The thread was meant to be: A Little Learnin' Is A Dangerous Thing
Hi everyone. I'm Joe Hayes a retired attorney who, in the last two years, has moved to Mexico from Del Mar, California. I live with my adult son who's not only my only son but is also my best friend. We're in Playas de Tijuana about a half hour South of Tijuana. It's beautiful and very inexpensive compared to San Diego County to the North.
My main interest is music with emphasis on classic jazz and American Pop from the twenties through the seventies unless you count Dylan and the STones who're still rockin'. In jazz I spend a lot of time writing and reviewing the giant jazzmen of the past and have articles and essays posted all over the internet. Stan Kenton, Art Pepper, Clifford Brown, Chet Baker, Charles Mingus and all that good stuff in jazz and Tony Bennett, Sinatra, Mathis, Eydie Gorme, Doris Day, etc. I also love reading, with the surf as a background, with favorites and many rereads of William Faulkner, Ernie Hemingway, F. Scott Fitzgerald, Erica Jong, and on and on.

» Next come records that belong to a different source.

Relaxed structures: In0.625Al0.0625Ga0.3125As/In0.5625Al0.4375As on InP(001)

Each layer is strained to the substrate's lattice, and an alloy is one quasirandom cell.

A superlattice of the two layers (Al13As48Ga7In28), relaxed in r2SCAN:
96
Lattice="8.3226 0 0 0 8.3226 0 0 0 35.6109" pbc="T T T"
Ga 8.308 4.168 0.642
Al 4.175 4.167 0.657
Ga 4.175 8.316 0.676
In 8.309 8.312 0.662
As 2.081 4.143 1.984
As 6.24 4.165 2.018
As 2.187 0.02 2.106
As 6.135 0.003 2.14
In 2.119 6.202 3.602
In 6.205 6.204 3.645
In 2.118 2.125 3.67
In 6.204 2.126 3.675
As 0.012 6.243 5.127
As 0.001 2.077 5.209
As 4.15 6.139 5.247
As 4.16 2.196 5.329
In 0.003 4.2 6.738
Ga 4.159 4.211 6.75
In 0.004 8.281 6.745
In 4.159 8.291 6.749
As 2.184 4.257 8.214
As 6.139 4.258 8.21
As 2.08 8.223 8.329
As 6.244 8.222 8.325
In 2.119 2.113 9.728
In 6.204 2.113 9.728
Ga 2.117 6.204 9.727
Ga 6.206 6.204 9.726
As 0.001 6.135 11.063
As 0.002 2.185 11.233
As 4.161 6.228 11.172
As 4.16 2.075 11.344
Ga 0.003 4.202 12.601
Al 4.159 4.186 12.614
In 0.005 8.279 12.612
Ga 4.16 8.277 12.614
As 2.084 4.189 13.967
As 6.24 4.181 13.952
As 2.192 8.299 14.072
As 6.133 8.309 14.058
In 2.124 2.116 15.585
In 6.201 2.117 15.581
In 2.127 6.21 15.632
In 6.201 6.211 15.593
As -0.001 2.062 17.107
As 8.307 6.258 17.111
As 4.164 2.187 17.244
As 4.185 6.135 17.249
Al 4.18 4.167 18.7
In 8.301 4.164 18.653
In 4.181 8.318 18.713
In 8.3 8.316 18.709
As 2.166 4.249 20.104
As 6.155 4.154 20.184
As 6.242 0.01 20.344
As 2.077 8.238 20.264
Al 6.23 2.133 21.628
Al 2.091 6.189 21.606
Al 6.23 6.193 21.603
In 2.091 2.136 21.66
As 4.164 6.136 22.972
As 8.318 6.126 22.954
As 4.281 2.18 23.107
As 8.203 2.187 23.088
Al 4.194 4.199 24.496
Al 8.288 4.197 24.493
In 4.198 8.28 24.495
In 8.279 8.28 24.497
As 2.081 4.169 25.795
As 6.24 4.281 25.913
As 2.086 0.006 26.005
As 6.228 8.22 26.124
In 6.225 2.146 27.482
In 2.102 2.151 27.483
In 2.1 6.186 27.482
Al 6.227 6.189 27.48
As 8.213 6.211 28.901
As 0.001 2.1 29.026
As 4.276 6.124 28.978
As 4.164 2.193 29.102
Al 4.196 4.2 30.511
In 4.201 8.282 30.499
In 8.279 8.276 30.508
In 8.28 4.2 30.56
As 2.197 4.291 31.935
As 2.081 8.201 32.028
As 6.113 4.171 32.066
As 6.238 8.319 32.158
In 2.119 2.111 33.404
Al 6.202 2.11 33.452
Al 2.119 6.215 33.454
Al 6.205 6.218 33.469
As 8.235 2.181 34.821
As 0.003 6.139 34.767
As 4.249 2.077 34.94
As 4.16 6.244 34.887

I grew up in Orange County, California (The O.C., gulp) and then attended Westlake College of Modern American Music (jazz) in Hollywood for a year, then on to The University of Tennessee at Knoxville where I was born. I was in the private sector until about twenty years ago when after being laid off from The Chrysler Motors Corp., North American Operations, Dodge Division (big name still went BK) I started law school at Western States University School of Law., now known as Thomas Jefferson School of Law. I was fortunate to weasel my way into a good partnership and took part in some really high profile cases.
I've also been fortunate enough to be a professional drag racer and drove the factory experimental funny car, The Harbor Hemi back in the mid-sixties; had four or five commercial radio programs over the years working on the number one station in San Diego for two years.
To paraphrase the Grateful Dead, "What a long strange trip it's been," but I'm not ready to quit yet friends. My grandfather made it to 86 and I hope to break his record. And, oh...I got online about ten to twelve years ago with that old joke Web TV...funny, what goes around comes around. Now everybody wants their PCs or Macs to be on their TV screens.